Published: Tue 30 Apr 2024, 4:50 PM

Heriot-Watt University and Aurora50 today published a detailed analysis of the current state of women's representation on the boards of publicly listed companies in the GCC. The report, entitled the ‘GCC Board Gender Index Report 2024’, is the only authoritative cross-GCC report of its kind, and represents the first time that a comprehensive data set has been published collating information from across the GCC. It seeks to form the baseline data from which future progress can be measured.

The data will be collected annually and published in April each year and will be made available as a searchable database later this year. This will enable future researchers to identify trends, challenges, and opportunities for increasing gender diversity in the boardroom, and to celebrate the region’s collective progress towards more inclusive and diverse corporate leadership.

Key findings from this report are as follows:

  • In January 2024, of the 168 companies listed on the Abu Dhabi Securities Exchange (ADX) and Dubai Financial Market (DFM), 133 out of 1,231 (10.8 per cent) of board seats are held by women.
  • Across the GCC (United Arab Emirates, Bahrain, Kuwait, Oman, Qatar, and Saudi Arabia), as of January 2024, women hold 5.2 per cent of the 5,591 board seats in 752 publicly listed companies.

Country-wise, the percentage of board positions held by women at publicly listed companies across the GCC is as follows:

  • UAE: 10.8% (133 of 1,231 seats)
  • Oman: 5.8% (45 of 783 seats)
  • Bahrain: 5.5% (20 of 363 seats)
  • Kuwait: 5.0% (48 of 963 seats)
  • Saudi Arabia: 2.0% (36 of 1,811 seats)
  • Qatar: 1.8% (8 of 440 seats)

Commenting on the launch of the GCC Board Gender Index 2024, Sheikha Shamma bint Sultan bin Khalifa Al Nahyan, co-founder of Aurora50, said: "We are excited to present an authoritative GCC-wide benchmark that charts the growing diversity of listed company boards in the region.
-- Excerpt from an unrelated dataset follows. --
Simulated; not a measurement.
{"formula": "ScB12", "space_group": "Fm-3m", "property": "Raman spectrum", "method": {"name": "harmonic modes at Γ, from force constants by perturbation theory in r²SCAN", "program": "The DFT code, with our own scripts for the modes and their symmetries", "known_error": "In our tests on 8 metals, half of 23 measured Raman lines were met within 2.1%, but three were 13 to 15% off."}, "notes": ["The lines' areas aren't calculated.", "The k-points can move a metal's low modes far: in our tests a denser mesh raised one by half in one metal, and made a large imaginary one real in another."], "caution": "Some of these results are doubtful; see the notes after them.", "values": {"lines_allowed_by_symmetry": 5, "strongest_line_cm-1": null, "strongest_line_percent_of_area": null, "strongest_line_efficiency_1e-9_per_cm_per_sr": null, "total_efficiency_1e-9_per_cm_per_sr": null, "lines": [{"frequency_cm-1": 660, "symmetry": "Eg", "kinetic_energy_and_motion": "B 100%"}, {"frequency_cm-1": 821, "symmetry": "T2g", "kinetic_energy_and_motion": "B 100%; stretches B–B"}, {"frequency_cm-1": 1023, "symmetry": "Eg", "kinetic_energy_and_motion": "B 100%; stretches B–B"}, {"frequency_cm-1": 1075, "symmetry": "A1g", "kinetic_energy_and_motion": "B 100%; stretches B–B"}, {"frequency_cm-1": 1110, "symmetry": "T2g", "kinetic_energy_and_motion": "B 100%; stretches B–B"}], "optical_modes_by_where_symmetry_allows_them": {"Raman": "A1g + 2Eg + 2T2g", "infrared": "3T1u", "neither Raman nor infrared": "A2g + A2u + Eu + 2T1g + 2T2u"}}, "structure": {"cell": {"a": 7.4}, "sites": [["Sc", "4a", 0, 0, 0], ["B", "48i", 0.5, 0.1693, 0.1693]], "relaxed_in": "r²SCAN", "starting_structure": "a measured one from the Crystallography Open Database"}, "ground_state": {"method": "r²SCAN", "program": "dft", "energy_above_hull_meV_per_atom": 0, "magnetic_order": "none"}, "notes_on_the_results": {"notes": ["In r²SCAN the crystal has no gap, so any laser would be in resonance.", "The lowest frequency is too near zero to tell whether the crystal would distort, since for such a vibration a real one under 60 cm⁻¹ can't be told from an imaginary one.", "An imaginary mode, T2u at 48i cm⁻¹, isn't Raman-active, and so isn't among the lines.", "Its harmonic spectrum, by frozen waves, leaves it unsettled whether any mode is imaginary. The lowest came out at 52i cm⁻¹ at Γ."]}, "run_times": {"this_property": ["r²SCAN DFPT Γ-point phonons with their ground state (13 atoms, 1,024 k-points): 75 s on 16 vCPUs (AMD EPYC)."]}}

Our first initiative at Aurora50 was Pathway20, an accelerator for regional women board directors, and we still believe that progress in gender diversity starts at the top.

"A diverse board helps create a diverse, inclusive organisation: diversity creates impact for the organisation, industry and society. With such transparent data now available, the need for a pipeline of female talent, from managers to senior leaders to board directors, becomes increasingly clear. We are pleased to see that the UAE is doing so well and hope that our report with Heriot-Watt University contributes to gender balance in the GCC as a whole," she added.

The CEO of the Securities and Commodities Authority, Dr Maryam Butti Al Suwaidi, added, "Collating such a large amount of data, from such a diverse group of companies, and cross-verifying it is a huge task and responsibility. I truly commend the dedication of Aurora50 and Heriot-Watt University, and I am exceptionally delighted that this project is coming out from the UAE. The publication of the annual list of companies quoted on GCC exchanges and their directors is not only innovative but also incredibly valuable. Consolidating this publicly available information into a single accessible resource will facilitate greater transparency and understanding of board composition within the region. Such consistent visibility will certainly contribute to raising awareness about, and promoting the benefits of, gender diversity in the GCC region, and increasing participation of women in senior roles across the GCC."

Provost and vice-principal of Heriot-Watt University Dubai, professor Dame Heather McGregor, said: "As someone who has conducted academic research into gender balance on public company boards for several years, I was keen to continue this work in the GCC region. When I moved to the UAE in 2022, I noticed the absence of a single authoritative and accessible source of data. I am pleased to have, with Aurora50, developed a comprehensive baseline from which I and other scholars and interested parties can measure – and celebrate – future progress."